What the Republicans and pundits who feel St. Sarah is the Messiah transubstantiated in the flesh don't realize is that she brings no moderates, no independents, to their party. She offers no solutions, only criticism delivered in the form of one-liners and tautological bullet points. She only appeals to the very people who already vote reliably Republican and preaches only a divisive wedge, not an embracing circle.

Bill O'Reilly is not a smart Republican; he's a rat who refuses to flee a sinking ship, a horse who runs back into the flaming barn. Perhaps he feels a special kinship with the meandering "dialogs" of the former Alaska Governor; I raise this last point in a tangential criticism of his "column" quoted above, which digresses from its topic (claiming the big ol' meanie media is out to "marginalize" St.

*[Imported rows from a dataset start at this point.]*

Relaxed structures from a DFT study of Ca on Pb's site in PbZrO3 (Pbam)

They can include metastable forms and reference structures, such as a clean host or a free molecule. Learned potentials proposed many of the starting structures, and made any amorphous part.

A periodic cell (CaO48Pb15Zr16, charge -2), relaxed in r2SCAN:
80
Lattice="-5.9157 0 8.2202 5.9157 0 8.2202 0 11.8259 0" pbc="T T T"
O 0.248 2.755 1.862
O -0.187 9.046 1.863
O 0.171 6.037 2.008
Zr 1.426 4.44 2.114
Zr -1.39 7.354 2.093
O 0.01 11.82 2.494
Ca 1.122 1.498 3.983
O -1.334 1.817 4.125
O 1.637 3.898 4.137
Pb -1.847 4.303 4.128
Pb 1.886 7.573 4.132
O -1.529 7.708 4.142
O 1.246 9.94 4.14
Pb -1.138 10.327 4.138
O 0.146 0.107 5.74
O 3.119 5.765 5.952
O -2.844 5.853 5.955
O -2.858 11.738 6.042
O 3.038 11.772 5.955
Zr 1.42 4.433 6.14
Zr -1.462 1.419 6.176
Zr 4.408 1.45 6.193
Zr -1.381 7.35 6.183
O -3.186 8.668 6.249
O 2.773 8.714 6.177
Zr -4.343 10.339 6.211
Zr 1.552 10.374 6.191
O 0.235 6.1 6.258
O -0.25 9.105 6.406
O 0.137 2.875 6.516
O -2.814 2.968 6.507
O 3.067 2.966 6.491
O 4.757 1.08 8.231
Pb -4.643 1.642 8.193
Pb -1.782 4.345 8.229
Pb 4.116 4.374 8.2
O -4.137 4.704 8.233
Pb -4.286 7.159 8.151
O -1.765 7.248 8.23
O 1.208 10.651 8.233
O -1.184 1.071 8.263
Pb 1.253 1.628 8.271
O 1.798 4.731 8.254
Pb 1.623 7.165 8.341
O 4.158 7.229 8.261
Pb -1.2 10.199 8.254
Pb 4.72 10.222 8.266
O -4.684 10.642 8.253
O -2.777 3.036 10.013
O 3.136 3.013 9.962
O 0.212 2.806 10.084
O 0.165 6.057 10.13
O -0.165 9.009 10.052
O 2.796 8.736 10.234
Zr -1.531 1.432 10.297
Zr 4.41 1.419 10.283
Zr -1.403 7.339 10.276
O -3.086 8.782 10.324
Zr 1.544 10.32 10.283
Zr -4.371 10.363 10.302
Zr 1.501 4.423 10.473
O 2.944 11.824 10.454
O -3.08 0.126 10.633
O -2.867 5.829 10.557
O 3.027 5.896 10.553
O 0.006 11.816 10.713
Pb 1.16 1.399 12.3
Pb -1.72 4.393 12.326
O -1.32 1.849 12.358
O 0.67 4.567 12.354
Pb 1.829 7.512 12.377
O -1.475 7.581 12.36
O 1.297 9.964 12.358
Pb -1.141 10.28 12.438
O 0.083 0.032 13.995
Zr 1.499 4.417 14.223
Zr -1.404 7.336 14.441
O 0.236 6.128 14.564
O -0.23 9.08 14.62
O 0.167 2.856 14.658

A periodic cell (CaO48Pb15Zr16), relaxed in r2SCAN:
80
Lattice="-5.9157 0 8.2202 5.9157 0 8.2202 0 11.8259 0" pbc="T T T"
O 0.12 2.881 1.781
O -0.26 9.079 1.844
Zr 1.43 4.423 2.084
Zr -1.416 7.362 2.051
O 0.081 5.988 2.234
O 0.09 0.103 2.501
Pb 1.782 7.424 4
Pb -1.171 10.398 4.005
O -1.358 1.854 4.122
O 1.646 3.903 4.111
O -1.646 7.753 4.102
O 1.316 9.981 4.099
Pb -1.813 4.436 4.228
Ca 1.093 1.502 4.28
O -3.027 5.971 5.806
O 2.883 5.959 5.761
O -0.089 11.784 5.774
O 2.733 0.219 5.86
O -3.091 0.108 6.029
O -0.105 5.824 5.979
Zr 1.409 4.459 6.15
Zr -1.436 7.401 6.145
Zr -4.413 10.354 6.15
Zr 1.504 10.384 6.129
Zr -1.555 1.449 6.162
Zr 4.34 1.452 6.165
O 0.265 2.74 6.326
O -2.716 3.168 6.355
O 3.212 3.17 6.38
O -3.083 8.818 6.447
O 2.839 8.843 6.429
O -0.123 8.951 6.442
O 4.706 1.146 8.211
O -1.186 1.16 8.212
Pb -4.722 1.541 8.234
Pb 1.201 1.564 8.233
Pb -1.762 4.389 8.239
O -4.159 4.761 8.225
O 1.754 4.753 8.198
O -1.786 7.064 8.219
O 4.13 7.079 8.218
Pb -4.171 7.47 8.193
Pb 1.746 7.476 8.199
Pb -1.204 10.301 8.185
Pb 4.697 10.274 8.198
O -4.754 10.707 8.229

Relaxed point defects in Ta2Nb3 (Fmmm)

Each is one defect in a periodic cell, named by the atoms that it adds and removes. Nearby atoms may have rearranged, and its site needn't be the most stable one. Unless it was free, the lattice is the bulk crystal's, which may come from another functional.

One interstitial H atom (HNb27Ta18), relaxed in r2SCAN with the lattice free:
46
Lattice="-4.9394 7.0224 -0.0003 0 -14.0449 0.0005 0 7.022 11.742" pbc="T T T"
Nb -4.916 -2.348 0.001
Nb -3.299 4.674 0.001
Nb -1.638 -6.999 0.055
Nb -1.638 -9.357 2.35
Nb -4.929 -4.673 2.347
Nb -3.287 -2.336 2.342
Nb -1.638 0.008 2.334
Nb -3.287 2.35 2.347
Nb -4.929 4.686 2.341
Nb -3.287 -7.013 2.361
Nb -1.638 -4.667 2.351
Nb -4.929 0.009 2.361
Ta -1.638 -7.015 4.693
Ta -3.285 -4.67 4.687
Ta -4.932 -2.332 4.689
Ta -1.638 -2.331 4.677
Ta -3.282 0.01 4.677
Ta -4.931 2.352 4.686
Ta -1.638 2.354 4.679
Ta -3.283 4.69 4.689
Ta -4.933 7.032 4.676
Ta 0 -7.009 7.009
Ta -1.638 -4.672 7.014
Ta -3.281 -2.334 7.012
Ta -1.638 0.017 7
Ta -3.28 2.353 7.012
Ta -4.934 4.689 7.012
Ta -1.638 4.694 7.019
Ta -3.277 7.036 7.009
Ta -4.935 9.376 7.012
Nb -3.34 0.04 9.344
Nb -4.876 7.062 9.344
Nb -1.638 -2.405 9.356
Nb -4.937 2.341 9.361
Nb -1.638 2.382 9.366
Nb -3.275 4.698 9.365
Nb -0.001 4.698 9.365
Nb -1.638 7.027 9.364
Nb -3.278 9.364 9.361
H -1.638 -0.586 9.978
Nb -1.638 -4.68 11.733
Nb -4.936 0.009 11.729
Nb -3.283 2.357 11.74
Nb -1.638 4.693 11.727
Nb -3.28 7.031 11.729
Nb -4.933 9.379 11.74

One interstitial C atom (CNb45Ta30), relaxed in r2SCAN with the lattice free:
76
Lattice="-8.2408 7.0743 0.0251 0 -7.0318 11.646 16.4817 -14.0635 23.292" pbc="T T T"
Nb -3.304 2.38 2.329
Ta -0.006 -0.246 4.357
Ta 1.699 -2.424 4.621
Ta -4.92 2.36 4.667
Ta -0.006 -2.338 6.94
Ta -1.573 0.086 6.927
Ta -4.92 0.042 6.997
Ta -6.597 2.39 6.985
Ta -3.302 2.4 7.02
Nb 3.268 -4.671 9.303
Nb -0.006 -4.629 9.294
Nb -1.64 -2.299 9.292
Nb 1.627 -2.299 9.292
Nb -3.304 0.021 9.335
Nb -6.595 0.085 9.324
Nb 3.298 -7.025 11.64
Nb -1.648 -4.655 11.64
Nb 1.635 -4.655 11.64
Nb 4.93 -4.68 11.645
Nb -3.279 -2.315 11.655
Nb -0.006 -2.315 11.655
Nb -1.648 0.025 11.67
Nb 1.707 -7.029 13.882
Nb 8.235 -7.076 13.99
Nb 4.96 -7.034 13.982
Nb -0.006 -4.678 13.964
Nb 3.291 -4.651 13.975
Nb -4.925 -2.325 13.971
Nb -1.64 -2.331 14.018
Nb 1.627 -2.331 14.018
Ta 4.943 -9.379 16.304
Ta 8.235 -9.367 16.345
Ta 3.29 -7.031 16.29
Ta 6.585 -7.021 16.324
Ta 4.908 -4.672 16.313
Ta -1.573 -4.717 16.383
Ta 1.56 -4.717 16.383
C -0.006 -5.831 17.478
Ta 3.285 -9.358 18.627
Ta 4.908 -6.99 18.643
Ta 1.56 -6.946 18.573
Ta 6.529 -9.281 18.663
Ta 9.94 -9.281 18.663
Ta 3.29 -4.632 18.666
Ta -0.006 -4.385 18.953
Nb 13.201 -11.702 20.949
Nb 6.521 -11.708 21.049
Nb 9.948 -11.708 21.049
Nb 4.913 -9.338 20.985
Nb 8.235 -9.284 21.014
Nb -0.006 -6.984 20.992
Nb 3.291 -7.011 20.981
Nb 6.583 -6.946 20.97
Nb 13.171 -14.057 23.286
Nb 8.235 -11.717 23.318
Nb 11.539 -11.712 23.291
Nb 3.267 -9.347 23.301
Nb 6.569 -9.347 23.301
Nb 9.9 -9.347 23.301
Nb 1.635 -7.007 23.316
Nb 14.762 -14.06 25.528
Nb 11.509 -14.066 25.628
Nb 6.583 -11.748 25.632
Nb 9.886 -11.748 25.632
Nb 4.913 -9.356 25.617
Nb 8.235 -9.41 25.588
Ta 14.77 -16.487 27.914
Ta 13.179 -14.062 27.936
Ta 11.526 -16.41 27.95
Ta 9.885 -14.053 27.97
Ta 8.235 -11.722 27.956
Ta 13.184 -16.39 30.273
Ta 8.235 -14.004 30.292
Ta 6.585 -11.673 30.278
Nb 11.556 -16.37 32.631
Nb 8.235 -14.009 34.93

One interstitial B atom (BNb45Ta30), relaxed in r2SCAN with the lattice free:
76
Lattice="-8.3094 7.0245 0 0 -7.0245 11.6728 16.6189 -14.049 23.3455" pbc="T T T"
Nb -3.337 2.326 2.354
Ta 1.653 -2.35 4.682
Ta -3.325 -0.003 4.694
Ta 0 -0.003 4.694
Ta -4.978 2.344 4.682
Ta -0.014 -2.357 6.989
Ta -1.662 -0.003 7
Ta -6.657 2.344 6.984
Ta -3.311 2.351 6.989
Nb -6.558 -0.003 9.234
Nb 0.012 -4.699 9.312
Nb 3.355 -4.666 9.293
Nb -1.662 -2.371 9.32
Nb 1.63 -2.365 9.293
Nb -3.295 -0.003 9.3
Nb -0.03 -0.003 9.3
Nb -1.662 -4.731 11.669
Nb 5.008 -4.695 11.669
Nb 1.746 -4.61 11.669
Nb -3.301 -2.336 11.669
Nb -0.024 -2.336 11.669
Nb -7.833 -0.003 11.669
Nb -4.852 -0.003 11.669
Nb -1.662 -0.003 11.669
Nb 5.015 -7.028 14.039
Nb 8.28 -7.028 14.039
Nb 0.012 -4.699 14.027
Nb 3.355 -4.666 14.046
Nb -4.955 -2.365 14.046
Nb -1.662 -2.371 14.019
Nb 1.63 -2.365 14.046
Nb 1.751 -7.028 14.104
Ta 4.998 -9.382 16.35
Ta 8.296 -9.382 16.35
Ta 3.329 -7.028 16.35
Ta 6.647 -7.028 16.339
Ta -1.662 -4.712 16.335
Ta 4.998 -4.674 16.35
Ta 1.653 -4.681 16.354
Ta 4.984 -7.028 18.645
Ta 8.31 -7.028 18.645
Ta 3.332 -9.375 18.657
Ta 9.962 -9.375 18.657
Ta 6.647 -9.344 18.676
Ta 1.656 -7.028 18.662
Ta -0.014 -4.674 18.662
Ta 3.332 -4.681 18.657
Nb 3.234 -7.028 20.907
Nb 6.647 -11.684 20.993
Nb 9.939 -11.691 20.966
Nb 13.282 -11.723 20.985
Nb 4.973 -9.357 20.985
Nb 8.321 -9.357 20.985
Nb 6.647 -7.028 21.038
Nb 8.286 -11.72 23.342
Nb 11.548 -11.634 23.342
Nb 3.239 -9.446 23.342
Nb 10.055 -9.446 23.342
Nb 6.647 -9.325 23.342
Nb 1.527 -7.028 23.342
Nb 4.509 -7.028 23.342
B 6.647 -7.028 23.342
Nb 14.957 -14.052 25.647
Nb 6.647 -11.684 25.691
Nb 9.939 -11.691 25.719
Nb 4.973 -9.357 25.7
Nb 8.321 -9.357 25.7
Nb 11.543 -14.052 25.777
Ta 11.641 -16.399 28.027
Ta 14.957 -16.368 28.008
Ta 9.965 -14.052 28.022
Ta 8.296 -11.698 28.023
Ta 13.308 -16.406 30.334
Ta 11.638 -14.052 30.335
Ta 6.647 -11.736 30.349
Nb 11.664 -16.414 32.638

One interstitial N atom (NNb45Ta30), relaxed in r2SCAN with the lattice free:
76
Lattice="-8.2959 7.0317 0 0 -7.0316 11.6503 16.5919 -14.0633 23.3006" pbc="T T T"
Nb -3.347 2.333 2.32
Nb -1.658 -0.009 2.42
Ta 1.728 -2.394 4.666
N -1.658 -0.009 4.659
Ta -5.044 2.376 4.666
Ta -1.658 -0.009 6.871
Ta 0.027 -2.338 6.993
Ta -6.662 2.345 7.004
Ta -3.343 2.321 6.993
Nb -0.012 -4.672 9.313
Nb 3.32 -4.695 9.325
Nb 1.661 -2.355 9.325
Nb -1.658 -2.322 9.297
Nb -3.316 -0.009 9.32
Nb 0 -0.009 9.32
Nb 1.659 -4.69 11.638
Nb -1.658 -4.725 11.66
Nb 4.994 -4.68 11.655
Nb -3.302 -2.369 11.655
Nb -0.014 -2.369 11.655
Nb -4.957 -0.009 11.652
Nb -1.658 -0.009 11.652
Nb 1.747 -7.041 13.911
Nb 5.015 -7.041 13.979
Nb 8.262 -7.041 13.979
Nb 0.031 -4.699 13.97
Nb 3.347 -4.689 13.974
Nb -4.949 -2.361 13.974
Nb -1.658 -2.384 13.989
Nb 1.633 -2.361 13.974
Ta 5.013 -9.411 16.319
Ta 8.263 -9.411 16.319
Ta 0.375 -7.041 16.298
Ta 3.397 -7.041 16.324
Ta 6.638 -7.041 16.321
Ta -1.658 -4.826 16.308
Ta 1.728 -4.656 16.316
Ta 5.013 -4.67 16.319
Ta 6.638 -9.417 18.641
Ta 0.027 -4.711 18.643
Ta 3.347 -9.394 18.655
Ta 9.929 -9.394 18.655
Ta 1.733 -7.041 18.708
Ta 5.013 -7.041 18.66
Ta 8.263 -7.041 18.66
Ta 3.347 -4.687 18.655
Nb 6.638 -11.759 20.947
Nb 9.957 -11.726 20.976
Nb 13.289 -11.704 20.963
Nb 4.993 -9.409 20.963
Nb 8.283 -9.409 20.963
Nb 3.342 -7.041 20.975
Nb 6.638 -7.041 20.974
Nb 8.282 -11.712 23.305
Nb 11.617 -11.722 23.288
Nb 3.321 -9.391 23.288
Nb 6.638 -9.356 23.311
Nb 9.955 -9.391 23.288
Nb 1.641 -7.041 23.302
Nb 4.969 -7.041 23.278
Nb 11.529 -14.072 25.562
Nb 6.638 -11.697 25.639
Nb 9.929 -11.72 25.625
Nb 4.949 -9.382 25.62
Nb 8.327 -9.382 25.62
Ta 12.901 -14.072 27.948
Ta 11.548 -16.457 27.966
Ta 14.934 -16.287 27.958
Ta 9.879 -14.072 27.974
Ta 8.263 -11.702 27.97
Ta 13.249 -16.402 30.294
Ta 6.638 -11.696 30.291
Ta 11.543 -14.072 30.358
Nb 11.616 -16.418 32.626
Nb 9.935 -14.072 32.625
Nb 8.307 -14.072 34.929

One interstitial O atom (Nb45OTa30), relaxed in r2SCAN with the lattice free:
76
Lattice="-8.2961 7.0293 0 0.0001 -7.0293 11.654 16.5922 -14.0586 23.308" pbc="T T T"
Nb -3.361 2.339 2.357
Ta 1.636 -2.344 4.68
Ta -0.024 -0.002 4.67
Ta -4.994 2.339 4.68
Ta -0.035 -2.36 6.983
Ta -1.679 -0.002 6.983
Ta -6.66 2.339 6.974
Ta -3.323 2.356 6.983
Nb 0.003 -4.691 9.296
Nb 3.321 -4.679 9.295
Nb -1.679 -2.373 9.323
Nb 1.617 -2.355 9.295
Nb -6.578 -0.002 9.258
Nb -3.308 -0.002 9.289
Nb -0.05 -0.002 9.289
Nb -1.679 -4.757 11.654
Nb 4.988 -4.676 11.654
Nb 1.7 -4.642 11.654
Nb -3.308 -2.358 11.654
Nb -0.05 -2.358 11.654
Nb -7.916 -0.002 11.654
Nb -4.874 -0.002 11.654
Nb -1.679 -0.002 11.654
Nb 4.988 -7.031 14.019
Nb 8.246 -7.031 14.019
Nb 0.003 -4.691 14.011
Nb 3.321 -4.679 14.013
Nb -4.975 -2.355 14.013
Nb -1.679 -2.373 13.985
Nb 1.617 -2.355 14.013
Nb 1.718 -7.031 14.05
Ta 4.973 -9.389 16.324
Ta 8.261 -9.389 16.324
Ta 3.316 -7.031 16.332
Ta 6.617 -7.031 16.324
Ta -1.679 -4.716 16.306
Ta 1.636 -4.69 16.334
Ta 4.973 -4.674 16.324
Ta 3.302 -9.373 18.628
Ta 9.932 -9.373 18.628
Ta 1.622 -7.031 18.63
Ta 4.962 -7.031 18.638
Ta 8.272 -7.031 18.638
Ta -0.035 -4.674 18.637
Ta 3.302 -4.69 18.628
Ta 6.617 -9.346 18.656
Nb 9.913 -11.708 20.949
Nb 3.22 -7.031 20.912
Nb 6.617 -11.69 20.977
Nb 13.231 -11.72 20.95
Nb 4.935 -9.372 20.95
Nb 8.299 -9.372 20.95
Nb 6.617 -7.031 21.035
Nb 8.246 -11.705 23.308
Nb 11.534 -11.671 23.308
Nb 3.238 -9.421 23.308
Nb 9.996 -9.421 23.308
Nb 6.617 -9.305 23.308
Nb 1.516 -7.031 23.308
Nb 4.558 -7.031 23.308
O 6.617 -7.031 23.308
Nb 14.913 -14.061 25.58
Nb 6.617 -11.69 25.639
Nb 11.516 -14.061 25.704
Nb 9.913 -11.708 25.667
Nb 4.935 -9.372 25.665
Nb 8.299 -9.372 25.665
Ta 11.598 -16.402 27.988
Ta 14.913 -16.376 27.96
Ta 9.918 -14.061 27.986
Ta 13.258 -14.061 27.978
Ta 8.261 -11.703 27.978
Ta 13.269 -16.418 30.291
Ta 11.612 -14.061 30.284
Ta 6.617 -11.746 30.31
Nb 11.617 -16.413 32.603

Ga -0.741 -6.077 7.325
Ga 5.596 -13.697 7.563
Ga 5.568 -4.46 7.552
O 2.141 -13.659 7.843
O 8.212 -12.192 7.849
O 8.221 -6.04 7.848
O 2.181 -4.55 7.8
O 8.167 -3.035 7.809
O 2.203 -10.617 7.867
O 8.257 -9.113 7.898
O 2.187 -7.641 7.894
O -0.223 -15.193 9.027
O -0.229 -12.164 9.091
O 5.815 -10.661 9.066
O -0.201 -9.113 9.12
O 5.799 -7.552 9.066
O -0.216 -6.059 9.088
O 6.008 -4.529 9.247
O 6.021 -13.687 9.261
Ga 2.644 -13.694 9.614
Ga 8.728 -12.152 9.638
Ga 2.726 -10.662 9.608
Ga 2.74 -7.57 9.631
Ga 8.725 -6.076 9.637
Ga 2.634 -4.519 9.595
Ga 8.651 -3.03 9.627
Ga 8.781 -9.11 9.666
O 3.675 -15.191 9.848
O 9.734 -13.701 9.841
O 9.724 -4.524 9.841
O 3.663 -12.2 9.891
O 9.765 -10.649 9.919
O 9.771 -7.572 9.924
O 3.655 -6.015 9.875
O 3.614 -9.12 10.03
Ga -0.615 -16.675 10.191
Ga -0.612 -13.706 10.191
Ga -0.595 -10.662 10.21
Ga 5.556 -9.11 10.225
Ga -0.595 -7.565 10.203
Ga 5.551 -12.127 10.339
Ga 5.545 -6.086 10.334
Ga 5.527 -15.19 10.429
O 1.286 -16.671 10.875
O 1.286 -13.713 10.885
O 1.355 -10.7 10.931
O 7.407 -9.105 10.936
O 1.357 -7.528 10.943
O 7.426 -15.193 11.018
O 7.43 -12.116 10.979
O 7.424 -6.104 10.973
O -0.776 -15.192 11.614
O 5.351 -13.657 11.71
O -0.702 -12.082 11.696
O 5.347 -10.621 11.658
O -0.634 -9.109 11.678
O 5.339 -7.596 11.655
O -0.7 -6.145 11.69
O 5.348 -4.566 11.705
Ga 1.291 -9.117 11.959
Ga 1.167 -12.296 12.202
Ga 1.168 -5.929 12.192
Ga 1.082 -15.191 12.338
Ga 7.246 -13.66 12.406
Ga 7.266 -10.62 12.353
Ga 7.263 -7.599 12.35
Ga 7.251 -4.56 12.399
O 2.992 -15.195 12.632
O 2.992 -12.14 12.676
O 2.989 -6.087 12.678
O 2.957 -9.111 12.778
Ga 3.991 -16.705 12.973
Ga 3.989 -13.684 12.972
Ga 4.026 -10.634 12.953
Ga 4.026 -7.587 12.961
O 6.93 -15.192 13.534
O 6.903 -12.124 13.533
O 6.877 -9.109 13.512
O 6.905 -6.095 13.526
O 4.579 -16.671 14.704
O 4.579 -13.728 14.702
O 4.507 -10.626 14.724
O 4.516 -7.608 14.727
Ga 7.343 -15.19 15.311
Ga 7.392 -12.138 15.294
Ga 7.41 -9.109 15.25
Ga 7.385 -6.081 15.29
O 8.36 -16.716 15.593
O 8.36 -13.667 15.598
O 8.376 -10.617 15.643
O 8.376 -7.6 15.635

Sarah) to repeat his favorite broken-record canard of the "evil secularists" and their agenda to take the "G" out of "God" and the pie out of America:
"[T]he left sees a major opportunity to knock out Judeo-Christian traditions, replacing them with a secular philosophy."
I hate to break it to Bill, but this country was certainly not founded upon "Judeo-Christian" traditions (which oddly enough always seem to skew decidedly to the Christian and away from the Jewish part in the words and minds of the speakers of that bit of revisionist history). That's not my argument for today, though; I'll take it up in a future post. O'Reilly rants onward with an invocation of Godwin himself, comparing the "left-wing media" to Nazis--a point where in any discussion you know there can be no room for reason or dialog (though, to be fair, that point typically comes with the first word out of O'Reilly's mouth; no need to wait for the accusations of Goebbels-ism).

Le me close with the unintended irony of Bill's own closing line from his column:
"If crazy ideologues have infiltrated the news business, we need to know about it. And now you do."
Yep, Bill, we hear you, and we know about it, indeed--I'm just glad you're finally willing to own up to being a crazy ideologue who has tried to infiltrate the news business--along with your Fox "News" compatriots like Sean Hannity and company.